The first time I watched Superbad on Netflix around 2008, I remember I was simultaneously underwhelmed and diverted by the sophomoric teen-boy humor of Jonah Hill and Michael Cera, but more than that I remember encountering Emma Stone (as Jonah Hill’s much hotter love interest Jules) and thinking, “Who is that awesome girl who I’ve inexplicably never seen before and who I have an irresistible compulsion to hang out with?”

She was funny. She was charming. She had a deep tomboy voice. She was gorgeous. And yet she also looked like a regular person.

Since Superbad, Stone has pretty much carried all of that currency straight to the bank and general superstardom.
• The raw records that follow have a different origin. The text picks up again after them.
| formula | space group | case | theory | result |
|---|---|---|---|---|
| ScSeF | #12 | +1.5% equibiaxial strain in (001) | HSE06+D3 | calculated minimum direct band gap 2.767 eV; strain energy E_s 2.801 meV atom⁻¹; mean biaxial stress (tension positive) 1.816 GPa |
| Mg3Zn2O5 | C2/m | - | GW (G₀W₀@r²SCAN) | calculated minimum direct band gap 5.412 eV |
| Ba4BiAsO8 | Cmmm | - | HISS+SOC | calculated minimum direct band gap 3.576 eV |
| CaIn2SnO6 | #146 | P = 9 GPa | DFT-PBEsol | calculated minimum direct band gap 2.168 eV |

- CaAs2O6 (P-31m, #162), (10-10)-oriented surface, outermost layer half a layer of CaO2, subsurface As, from the bulk band edges: r2SCAN E_vac − E_VBM 7.28 eV
- Cd8Te7Se (F-43m), (210) surface, ending in half a plane of Te over Cd, from the bulk band edges: r2SCAN+rVV10 E_vac − E_VBM 5.98 eV
- Mg3In2Se6 (R3, #146), (11-20)-oriented surface, outermost layer In2Se3, subsurface Mg2Se2, from the bulk band edges: r2SCAN+rVV10 E_vac − E_VBM 6.15 eV
- Ba3W2O9 (R-3c, #167), (10-11)-oriented surface, outermost layer O (out of BaO2), subsurface BaO (out of BaO2) and O, from the bulk band edges: HSE06 E_vac − E_VBM 7.27 eV
- Ca6Ni5O15 (P21), (010) surface, ending in Ca over O, from the bulk band edges: r2SCAN+U E_vac − E_VBM 4.37 eV
- calcite calcium carbonate, (10-11)-oriented surface, outermost layer half a layer of CaO2, subsurface CO, from the bulk band edges: HSE06 E_vac − E_VBM 7.26 eV
- CaZn2F6 (P-31m, #162), (11-20)-oriented surface, outermost layer 2 F, subsurface F, from the bulk band edges: HSE06 E_vac − E_VBM 10.04 eV
- PtB2S4O16 (P-1, #2), (-111)-oriented surface, outermost layer O (out of BO), subsurface O, B (out of BO) and 4 O, from the bulk band edges: r2SCAN+rVV10 E_vac − E_VBM 7.50 eV
- Li3PS4 (Pmn21), (100) surface, ending in Li over S, from the bulk band edges: HSE06 E_vac − E_VBM 6.83 eV
- ZnAlON (Pmc21, #26), (010)-oriented surface, outermost layer O, subsurface Al, from the bulk band edges: r2SCAN E_vac − E_VBM 5.70 eV
- orthorhombic yttrium tungstate (Pbcn, #60), (010)-oriented surface, outermost layer 2 O, subsurface 2 O, W and 2 W, from the bulk band edges: HSE06 E_vac − E_VBM 10.82 eV
- CdZnTe2 (Cm), (010) surface, ending in CdZnTe2 over CdZnTe2, from the bulk band edges: r2SCAN+rVV10 E_vac − E_VBM 5.40 eV
- Hf7TiO16 (P-1), (01-1) surface, ending in 2 O over 2 O and HfTiO2, from the bulk band edges: HSE06 E_vac − E_VBM 7.26 eV
- ordered Cd0.75Zn0.25O (Pmn21, #31), (110)-oriented surface, outermost layer Cd, subsurface O and Cd, from the bulk band edges: r2SCAN E_vac − E_VBM 5.64 eV
- BeCdSi2P4 (I-4, #82), (110)-oriented surface, outermost layer CdSiP2, subsurface P, from the bulk band edges: HSE06 E_vac − E_VBM 5.72 eV
- SnS2O6F2 (P21/c, #14), (001)-oriented surface, outermost layer O, subsurface F, from the bulk band edges: r2SCAN+rVV10 E_vac − E_VBM 8.05 eV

And while it’s easy for starlets who enter the Hollywood machine with trace amounts of spunky individuality to get assembly-lined, streamlined, and de-interesting-ized, she’s come through it all remarkably well.

The other day, three years late, I finally watched Easy A, which was Stone’s big breakout leading-lady role. The movie was fun, if a bit uneven, but again, Stone basically made the whole thing. And again, I felt that odd compulsion where I wanted her to be my best friend at the same time that I wanted to be half or one-fifth as cool as her.

The tomboy/best friend/still irrepressibly talented and gorgeous shtick is big in young female Hollywood right now. Jennifer Lawrence is currently riding a wave of adulation with her self-deprecating, down-to-earth manner and her cool-girl vibe. She’s been nominated for two Academy Awards, she just won Best Actress, she’s played fantasy characters like Mystique and Katniss, and she’s starred romantically opposite the likes of Bradley Cooper and Michael Fassbender, and yet we still feel like we kind of know her. Why?

I’m just gonna take a moment to say that I love Emma Stone. I love Jennifer Lawrence. I love Mila Kunis, who has also recently re-launched her cool-girl brand (though I’m kinda like, Ashton Kutcher? Eh.) But I also love Anne Hathaway, who is riding a media wave going in the exact opposite direction, mostly because of what was deemed a disingenuous, cloying Oscar acceptance speech. Why?

Anne Hathaway is gorgeous, but relatable. She’s funny (watch how amazing she is hosting Saturday Night Live). She’s incredibly talented. She’s hard-working. And she really, really seems like a nice person. So sometimes she comes off like that overly bubbly, overly earnest girl at your high school who was always running for and/or organizing things. What’s so bad about that?

To me, it seems like there should be room for admiration and affection for multiple types of Hollywood personalities. You don’t have to like them all. To use an over-used cliché, if these girls were my best friends and we were on Sex and the City, Jennifer would be Samantha and Emma would be Miranda and Anne would be Charlotte, who can be annoying sometimes but we still love her and value her as part of the group.

But this whole anti-Hathaway movement feels incredibly mean-spirited, spiteful, and very, very high school. It feels like resentment of too much success; it feels catty. Anne has become a lightning rod for people’s general, often unfocused dislike of the rich and the successful in Hollywood, a transference for personal problems and shortcomings, a target for some kind of chorus of real-life comments sections, and, as this New Yorker blog points out, an embodiment of the "happy girl" who doesn't know her place. Think about this: how many male actors have engendered a similar reaction when their Oscar speech wasn’t pitch-perfect? I mean, why was Ben Affleck so surprised and emotional that he won an Oscar for Argo—he’s won before! What a phony. Not to mention the fact that he let slip an uncomfortable comment on the “work” he has to put into his marriage to Jennifer Garner. Yet no one’s attacking him.

I’m over it. I’m so over it. Anne Hathaway doesn’t have to be universally liked, the way Stone, Lawrence, Kunis seem to be. But she certainly doesn’t deserve to be universally reviled. When are we going to stop vindictively policing the behavior of women in the public eye—or at the bare minimum, policing members of both gender to the same degree? Why can't we all be friends?